- Requirement 1:
Decide whether each statement agrees with the article on open source and research collaboration. Answer yes or no, and quote the deciding words of the article exactly.
(a) The Python script has collected many stars on GitHub.
(b) The professor's colleagues made the script better.
(c) Nearly all of the software that science runs on is open source.
- Requirement 2:
Using the article on open source and research collaboration, give a short answer to each question.
(a) How many lines long is the Python script?
(b) In how many countries do research groups now use the script?
(c) According to the article, where do most people think scientific breakthroughs come from?

- Passage for review:
"""

Open Source

Open Source and Research Collaboration

Hussien Ballouk
12/20/2023
5 min read

The most impactful code I've ever written has zero stars on GitHub. It's a 200-line Python script that helps linguistics researchers analyze language patterns. I built it for a professor at UBC who was manually categorizing thousands of text samples.

The script saved her months of work. She shared it with colleagues. They improved it. Now it's being used by research groups in 12 countries, has prevented countless hours of manual labor, and has contributed to dozens of published papers.

None of this would have happened if the code wasn't open source.

The Hidden Infrastructure of Science

Most people think scientific breakthroughs come from brilliant individuals having eureka moments in labs. The reality is more mundane: science runs on software.

Data analysis software. Simulation software. Statistical packages. Visualization tools. Database systems. Web scrapers. The boring, unglamorous code that turns raw data into insights.

Almost all of this software is open source. Not because researchers are ideologically committed to free software (though some are), but because open source is the only thing that works at the scale and pace of modern research.

When a researcher in Tokyo discovers a new statistical method, researchers in Toronto need to be able to use it next week, not next year. When someone finds a bug in a widely-used analysis package, it needs to be fixed immediately across thousands of research projects.

"""

- Records supplied:

"""

Relaxed structures: Fm-3m BaF2(111) on P-3m1 Ge2Sb2Te5(0001)

7 cells of BaF2(111) on 7 of Ge2Sb2Te5(0001), with [1-32] along [5-4-10]; the film is strained by −2.5% and −2.5% in the plane and +2.3% along its normal. The learned potential PET-MAD placed the film on the substrate, for up to three pairs of terminations. DFT then relaxed up to 6 Å on each side of the interface, with the rest of the substrate held and the rest of the film rigid, and the same atoms of each slab alone.

The interface (42 Ba, 84 F, 28 Ge, 28 Sb and 70 Te atoms), relaxed in r2SCAN+rVV10:
252
Lattice="-2.1216 11.0243 0 -8.4865 -7.3495 0 0 0 69.12" pbc="T T F"
Te -8.483 -2.448 7.301
Te -4.24 -2.448 7.301
Te -6.362 1.227 7.301
Te -2.118 1.227 7.301
Te -8.483 4.902 7.301
Te -4.24 4.902 7.301
Te -2.118 8.577 7.301
Sb -8.481 -7.346 9.007
Sb -6.359 -3.671 9.007
Sb -8.481 0.004 9.007
Sb -4.238 0.004 9.007
Sb -6.359 3.679 9.007
Sb -2.116 3.679 9.007
Sb -4.238 7.353 9.007
Te -8.485 -4.897 11.022
Te -6.363 -1.223 11.022
Te -2.12 -1.223 11.022
Te -8.485 2.452 11.022
Te -4.241 2.452 11.022
Te -6.363 6.127 11.022
Te -2.12 6.127 11.022
Ge -8.486 -2.45 12.682
Ge -4.243 -2.45 12.682
Ge -6.365 1.225 12.682
Ge -2.122 1.225 12.682
Ge -8.486 4.9 12.682
Ge -4.243 4.9 12.682
Ge -2.122 8.575 12.682
Te -6.365 -3.675 14.401
Te -8.486 0 14.401
Te -4.243 0 14.401
Te 0 0 14.401
Te -6.365 3.675 14.401
Te -2.122 3.675 14.401
Te -4.243 7.349 14.401
Ge -8.486 -4.9 16.119
Ge -6.365 -1.225 16.119
Ge -2.122 -1.225 16.119
Ge -8.486 2.45 16.119
Ge -4.243 2.45 16.119
Ge -6.365 6.125 16.119
Ge -2.122 6.125 16.119
Te -8.486 -2.45 17.779
Te -4.243 -2.45 17.779
Te -6.365 1.225 17.779
Te -2.122 1.225 17.779
Te -8.486 4.9 17.779
Te -4.243 4.9 17.779
Te -2.122 8.575 17.779
Sb -6.365 -3.675 19.808
Sb -8.486 0 19.808
Sb -4.243 0 19.808
Sb 0 0 19.808
Sb -6.365 3.675 19.808
Sb -2.122 3.675 19.808
Sb -4.243 7.349 19.808
Te -8.486 -4.9 21.511
Te -6.365 -1.225 21.511
Te -2.122 -1.225 21.511
Te -8.486 2.45 21.511
Te -4.243 2.45 21.511
Te -6.365 6.125 21.511
Te -2.122 6.125 21.511
Te -8.486 -2.45 24.621
Te -4.243 -2.45 24.621
Te -6.365 1.225 24.621
Te -2.122 1.225 24.621
Te -8.486 4.9 24.621
Te -4.243 4.9 24.621
Te -2.122 8.575 24.621
Sb -6.365 -3.675 26.324
Sb -8.486 0 26.324
Sb -4.243 0 26.324
Sb 0 0 26.324
Sb -6.365 3.675 26.324
Sb -2.122 3.675 26.324
Sb -4.243 7.349 26.324
Te -8.486 -4.9 28.353
Te -6.365 -1.225 28.353
Te -2.122 -1.225 28.353
Te -8.486 2.45 28.353
Te -4.243 2.45 28.353
Te -6.365 6.125 28.353
Te -2.122 6.125 28.353
Ge -8.486 -2.45 30.012
Ge -4.243 -2.45 30.012
Ge -6.365 1.225 30.012
Ge -2.122 1.225 30.012
Ge -8.486 4.9 30.012
Ge -4.243 4.9 30.012
Ge -2.122 8.575 30.012
Te -6.365 -3.675 31.731
Te -8.486 0 31.731
Te -4.243 0 31.731
Te 0 0 31.731
Te -6.365 3.675 31.731
Te -2.122 3.675 31.731
Te -4.243 7.349 31.731
Ge -8.486 -4.9 33.45
Ge -6.365 -1.225 33.45
Ge -2.122 -1.225 33.45
Ge -8.486 2.45 33.45
Ge -4.243 2.45 33.45
Ge -6.365 6.125 33.45
Ge -2.122 6.125 33.45
Te -4.249 -2.454 35.135
Te -8.492 -2.445 35.117
Te -6.365 1.214 35.123
Te -2.116 1.227 35.108
Te -8.491 4.896 35.132
Te -4.255 4.895 35.097
Te -2.132 8.575 35.136
Sb -6.359 -3.683 37.116
Sb -8.486 -0.012 37.135
Sb -4.259 0.004 37.132
Sb -4.233 7.355 37.148
Sb -0.005 -0.004 37.151
Sb -6.366 3.683 37.161
Sb -2.124 3.664 37.186
Te -2.127 -1.25 38.84
Te -6.349 -1.21 38.824
Te -8.487 2.455 38.836
Te -6.391 6.117 38.843
Te -8.511 -4.884 38.858
Te -4.239 2.452 38.876
Te -2.12 6.12 38.864
F -7.328 -5.872 41.814
F -2.816 -0.067 41.82
F -10.078 0.965 41.795
F -6.146 2.538 41.794
F -2.195 4.105 41.787
F -5.508 6.757 41.846
F -6.755 -1.681 41.887
Ba -5.827 -3.947 42.719
Ba -9.182 -1.313 42.704
Ba -5.232 0.271 42.705
Ba -1.283 1.843 42.691
Ba -8.56 2.884 42.708
Ba -4.616 4.458 42.685
Ba -4.005 8.675 42.708
F -8.262 -3.593 43.668
F -4.313 -2.005 43.668
F -7.658 0.611 43.669
F -3.711 2.194 43.662
F -7.033 4.804 43.669
F -3.109 6.387 43.666
F -2.496 10.597 43.669
F -5.831 -3.939 45.366
F -9.17 -1.313 45.364
F -5.227 0.267 45.361
F -1.288 1.84 45.359
F -8.56 2.888 45.371
F -4.617 4.462 45.355
F -4.011 8.666 45.366
Ba -8.258 -3.587 46.336
Ba -4.316 -2.009 46.336
Ba -7.652 0.612 46.338
Ba -3.71 2.19 46.334
Ba -7.041 4.811 46.338
Ba -3.107 6.388 46.336
Ba -2.498 10.591 46.338
F -7.348 -5.861 47.287
F -6.741 -1.661 47.287
F -2.801 -0.086 47.287
F -10.075 0.964 47.287
F -6.135 2.539 47.287
F -2.195 4.114 47.287
F -5.529 6.738 47.287
F -8.258 -3.585 49.032
F -4.317 -2.01 49.032
F -7.651 0.615 49.032
F -3.711 2.19 49.032
F -7.045 4.815 49.032
F -3.105 6.39 49.032
F -2.499 10.589 49.032
Ba -7.348 -5.86 49.977
Ba -6.742 -1.66 49.977
Ba -2.802 -0.085 49.977
Ba -10.076 0.965 49.977
Ba -6.136 2.54 49.977
Ba -2.196 4.114 49.977
Ba -5.53 6.739 49.977
F -5.832 -3.936 50.923
F -9.166 -1.311 50.923
F -5.226 0.264 50.923
F -1.286 1.839 50.923
F -8.56 2.889 50.923
F -4.62 4.464 50.923
F -4.014 8.663 50.923
F -7.348 -5.86 52.667
F -6.742 -1.66 52.667
F -2.802 -0.085 52.667
F -10.076 0.965 52.667
F -6.136 2.54 52.667
F -2.196 4.115 52.667
F -5.53 6.739 52.667
Ba -5.833 -3.935 53.613
Ba -9.167 -1.31 53.613
Ba -5.226 0.265 53.613
Ba -1.286 1.839 53.613
Ba -8.56 2.889 53.613
Ba -4.62 4.464 53.613
Ba -4.014 8.664 53.613
F -8.257 -3.586 54.558
F -4.317 -2.011 54.558
F -7.651 0.614 54.558
F -3.711 2.189 54.558
F -7.045 4.814 54.558
F -3.104 6.388 54.558
F -2.498 10.588 54.558
F -5.833 -3.935 56.303
F -9.167 -1.31 56.303
F -5.227 0.265 56.303
F -1.286 1.84 56.303
F -8.561 2.89 56.303
F -4.62 4.465 56.303
F -4.014 8.664 56.303
Ba -8.258 -3.587 57.259
Ba -4.318 -2.012 57.259
Ba -7.652 0.612 57.259
Ba -3.712 2.187 57.259
Ba -7.046 4.812 57.259
Ba -3.106 6.387 57.259
Ba -2.499 10.587 57.259
F -7.348 -5.86 58.22
F -6.742 -1.66 58.22
F -2.802 -0.085 58.22
F -10.076 0.965 58.22
F -6.136 2.54 58.22
F -2.196 4.115 58.22
F -5.53 6.74 58.22
F -8.254 -3.588 59.927
F -4.314 -2.013 59.927
F -7.648 0.612 59.927
F -3.708 2.187 59.927
F -7.042 4.812 59.927
F -3.102 6.387 59.927
F -2.495 10.586 59.927
Ba -7.345 -5.864 60.891
Ba -6.739 -1.665 60.891
Ba -2.799 -0.09 60.891
Ba -10.073 0.96 60.891
Ba -6.133 2.535 60.891
Ba -2.193 4.11 60.891
Ba -5.527 6.735 60.891
F -5.829 -3.936 61.791
F -9.163 -1.312 61.791
F -5.223 0.263 61.791
F -1.283 1.838 61.791
F -8.557 2.888 61.791
F -4.617 4.463 61.791
F -4.011 8.663 61.791

The strained slab of Fm-3m BaF2(111) alone (42 Ba and 84 F atoms), relaxed in r2SCAN+rVV10:
126
Lattice="-2.1216 11.0243 0 -8.4865 -7.3495 0 0 0 33.6" pbc="T T F"
F -7.347 -5.864 6.807
F -6.742 -1.663 6.806
F -2.801 -0.089 6.805
F -10.076 0.961 6.805
F -6.136 2.538 6.805
F -2.195 4.111 6.808
F -5.53 6.735 6.809
Ba -5.835 -3.939 7.704
Ba -9.169 -1.314 7.705
Ba -5.229 0.261 7.703
Ba -1.289 1.836 7.705
Ba -8.564 2.885 7.702
Ba -4.622 4.461 7.707
Ba -4.017 8.66 7.705
F -8.256 -3.59 8.668
F -4.317 -2.013 8.669
F -7.652 0.611 8.667
F -3.712 2.185 8.668
F -7.044 4.812 8.672
F -3.104 6.385 8.669
F -2.499 10.585 8.668
F -5.832 -3.934 10.375
F -9.165 -1.31 10.374
F -5.226 0.264 10.374
F -1.286 1.839 10.375
F -8.56 2.89 10.375
F -4.618 4.464 10.376
F -4.014 8.664 10.375
Ba -8.257 -3.586 11.337
Ba -4.317 -2.011 11.336
Ba -7.651 0.615 11.335
Ba -3.711 2.188 11.338
Ba -7.046 4.813 11.335
Ba -3.105 6.388 11.337
Ba -2.499 10.588 11.336
F -7.347 -5.86 12.292
F -6.741 -1.66 12.292
F -2.801 -0.085 12.292
F -10.075 0.964 12.292
F -6.135 2.539 12.292
F -2.195 4.114 12.292
F -5.529 6.739 12.292
F -8.257 -3.584 14.036
F -4.317 -2.009 14.036
F -7.651 0.616 14.036
F -3.711 2.191 14.036
F -7.045 4.815 14.036
F -3.105 6.39 14.036
F -2.498 10.59 14.036
Ba -7.348 -5.859 14.982
Ba -6.742 -1.66 14.982
Ba -2.801 -0.085 14.982
Ba -10.076 0.965 14.982
Ba -6.136 2.54 14.982
Ba -2.195 4.115 14.982
Ba -5.529 6.74 14.982
F -5.832 -3.935 15.927
F -9.166 -1.31 15.927
F -5.226 0.264 15.927
F -1.286 1.839 15.927
F -8.56 2.889 15.927
F -4.62 4.464 15.927
F -4.013 8.664 15.927
F -7.348 -5.859 17.672
F -6.742 -1.659 17.672
F -2.802 -0.084 17.672
F -10.076 0.966 17.672
F -6.136 2.541 17.672
F -2.196 4.115 17.672
F -5.529 6.74 17.672
Ba -5.832 -3.934 18.617
Ba -9.166 -1.31 18.617
Ba -5.226 0.265 18.617
Ba -1.286 1.84 18.617
Ba -8.56 2.89 18.617
Ba -4.62 4.465 18.617
Ba -4.014 8.665 18.617
F -8.257 -3.585 19.563
F -4.316 -2.01 19.563
F -7.65 0.614 19.563
F -3.71 2.189 19.563
F -7.044 4.814 19.563
F -3.104 6.389 19.563
F -2.498 10.589 19.563
F -5.832 -3.934 21.307
F -9.166 -1.309 21.307
F -5.226 0.266 21.307
F -1.286 1.84 21.307
F -8.56 2.891 21.307
F -4.62 4.465 21.307
F -4.014 8.665 21.307
Ba -8.258 -3.586 22.263
Ba -4.318 -2.012 22.263
Ba -7.652 0.613 22.263
Ba -3.711 2.188 22.263
Ba -7.045 4.813 22.263
Ba -3.105 6.388 22.263
Ba -2.499 10.588 22.263
F -7.348 -5.859 23.225
F -6.742 -1.659 23.225
F -2.802 -0.084 23.225
F -10.076 0.966 23.225
F -6.136 2.541 23.225
F -2.195 4.115 23.225
F -5.529 6.74 23.225
F -8.254 -3.587 24.932
F -4.314 -2.012 24.932
F -7.648 0.613 24.932
F -3.708 2.188 24.932
F -7.042 4.813 24.932
F -3.101 6.388 24.932
F -2.495 10.587 24.932
Ba -7.345 -5.864 25.896
Ba -6.739 -1.664 25.896
Ba -2.799 -0.089 25.896
Ba -10.073 0.961 25.896
Ba -6.132 2.536 25.896
Ba -2.192 4.111 25.896
Ba -5.526 6.736 25.896
F -5.829 -3.936 26.795
F -9.163 -1.311 26.795
F -5.223 0.264 26.795
F -1.283 1.839 26.795
F -8.557 2.889 26.795
F -4.617 4.464 26.795
F -4.011 8.663 26.795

"""

- Expected output 1:
(a) No: "has zero stars on GitHub"
(b) Yes: "She shared it with colleagues. They improved it."
(c) Yes: "Almost all of this software is open source."

- Expected output 2:
(a) 200 lines
(b) 12
(c) Brilliant individuals having eureka moments in labs